12x16 Shed Framing - Roof - Ceiling Joists.png

12x16 Shed Framing - Roof - Extended Edge.png
 
To avoid these ads, REGISTER NOW!

nadogail

Well-known member
Joined
Jan 23, 2009
Messages
31,961
Location
Coronado, CA
Looks OK by me, why not make the walls an even 8' high to reduce the trimming of the plywood sheathing?
 

mike93lx

ALLIANCE MEMBER
Joined
Dec 9, 2013
Messages
37,577
Location
Richmond, VA
Wall height was my first thought too.

6'4" door wouldn't work for me, but maybe you are limited on height for permitting?

What is with the weird stud spacing? You want them 16 oc, and eat up whatever is left in a smaller bay at one end. Evenly spaced like you have it doesn't play nicely with sheathing.

I'd use an osb with an integrated wrb (weather resistant barrier) , like zip, LP weather logic, or gp forcefield. Housewrap ***** to work with

You don't need a full 2x for the ridge as it's just a nailer. 1x is plenty, but I would do site-built trusses instead, anyways. You can build them on the ground and stand them solo, if needed. A lot less up and down and it's easier to control for variations, especially for a novice.

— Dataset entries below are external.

Simulation summary

Na3GaSiO5 (Pna2_1) was studied in r²SCAN, where its density equals 3.17 g/cm³, its energy above competing phases equals 3 meV/atom and its cohesive energy equals 4.85 eV/atom.
TaVH2Se4 (P-6m2) was studied in HSE06, where its calculated band gap equals 1.58 eV.
Within r²SCAN, LiZrIrSn (F-43m) is found to have a net magnetic moment of 0.00 μB per atom.
Within PBEsol against the same mixture, Sr2Hf2Ta2O11 (P-1) (compare: mixture) is found to have an energy in PBEsol above the mixture of its competing phases of 25 meV per atom.
fergusonite LaNbO4 (C2/c) was studied in r²SCAN, where its density equals 5.85 g/cm³, its energy above competing phases equals -84 meV/atom and its cohesive energy equals 7.05 eV/atom. When it is measured, the density is 5.906 g/cm³ (monoclinic, powder, X-ray density, XRD unit cell).
Within r²SCAN, Rb2CoVCl6 (Pnnm) is found to have a density of 3.25 g/cm³, an energy above competing phases of -27 meV/atom and a cohesive energy of 3.66 eV/atom.
BaCrSe3 (P6_3/mmc) was studied in r²SCAN, where its volume equals 25.3 Å³ per atom.
Be2CoMnO4 (I-4) was studied in r²SCAN, where its largest atomic moment equals 3.82 μB, its magnetisation equals 0.32 T and its lead of parallel spins over the best other order equals -222.4 meV per magnetic atom.
LiBF4 (lithium fluoroborate) (I4_1/a) was studied in r²SCAN, where its calculated band gap equals 9.49 eV.
Cu2Si2O5 (P-1) was studied in r²SCAN, where its formation energy equals -2.08 eV per atom.
Within r²SCAN+D4, Sb4H3Cl9 (Pm) (remark: without LO-TO splitting) is found to have a highest zone-center phonon frequency of 1920 cm⁻¹.
Within HSE06, HgHf(PO4)2 (C2/m) is found to have a volume of 15.7 Å³ per atom.
Within r²SCAN+rVV10, orthorhombic-II zirconium oxide is found to have a formation energy of -3.74 eV per atom. In experiments on ZrO2 (monoclinic, P21/c), the formation enthalpy is -1100.6 kJ/mol (298 K).
Na2S (disodium sulfide) (P6_3/mmc) was studied in r²SCAN+rVV10, where its net magnetic moment equals 0.00 μB per atom.
Within r²SCAN, NaRhTe2 (R-3m) is found to have a net magnetic moment of 0.00 μB per atom.
Mo2RuB2 (P4/mbm) was studied in r²SCAN, where its volume equals 11.1 Å³ per atom.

Spend plenty of time getting walls plumb and square. If you don't, you'll pay for it when doing the roof and finishes
 
Last edited:

CraigStu

Well-known member
Joined
May 22, 2014
Messages
4,034
Location
Blacksburg, Va
Agree w/ Mike. I'd build trusses using an extra sheet of osb to cut out joint plates (probably wrong term) to glue and screw your 2x6s together. I would build it like this w/o the extra reinforcement pieces.
The truss sits on the wall so the tail pieces of the rafters hang out beyond the wall to whatever length looks good to you. Instead of your 2x6 under the roof sheathing use a 1x6 as a cap for the tail piece ends. BTW it is kind of a pain but build one truss and then build the 2nd on top of it. Now move it away and build all the rest using the first as your template. These are pretty simple but the one time I helped build trusses we just kept building on top of the previous one. We noticed around truss 5 that we were accumulating some errors that were adding up. So we moved them all and built the rest on top of the first. RE; walls, build them so your osb has a stud to be screwed/nailed to. The 12ft ones are easy using 3 sheets. I see your sides are 15'5" so I assume they will fit in between the end walls. When you build them install your osb so it overhangs the last stud by the 3.5-4" thickness of the end wall. This way you nail the osb onto the 15ft wall and also nail it to the ends of the 12ft wall. Design wise, I'd start at one end of the 15ft wall frame and place your studs so they are at the 16" and 32" and 48" of the osb sheets. The osb is what gives the wall it's strength so it needs good support.
 
Last edited:

Skyman

Well-known member
Joined
Nov 9, 2021
Messages
1,171
Location
Central Maryland
I did a 12 x 16 shed that was an 84 Lumber kit package 30-plus years ago. I hauled the materials to the house with a couple of trips in my old '67 Chevy G20 van, and a buddy and I assembled and roofed it entirely in a single two-day weekend. It has stood the test of time, and was a very cost effective solution. An option to perhaps consider.
 
To avoid these ads, REGISTER NOW!

couch67

Well-known member
Joined
Mar 18, 2016
Messages
1,403
Location
Ontario Canada
Hi, I echo the comments from the previous replies. Go 16" oc stud spacing, so the sheathing edges always land on a stud, make sure to account for the first stud when starting out, and the last stud will be spaced a bit different as mentioned.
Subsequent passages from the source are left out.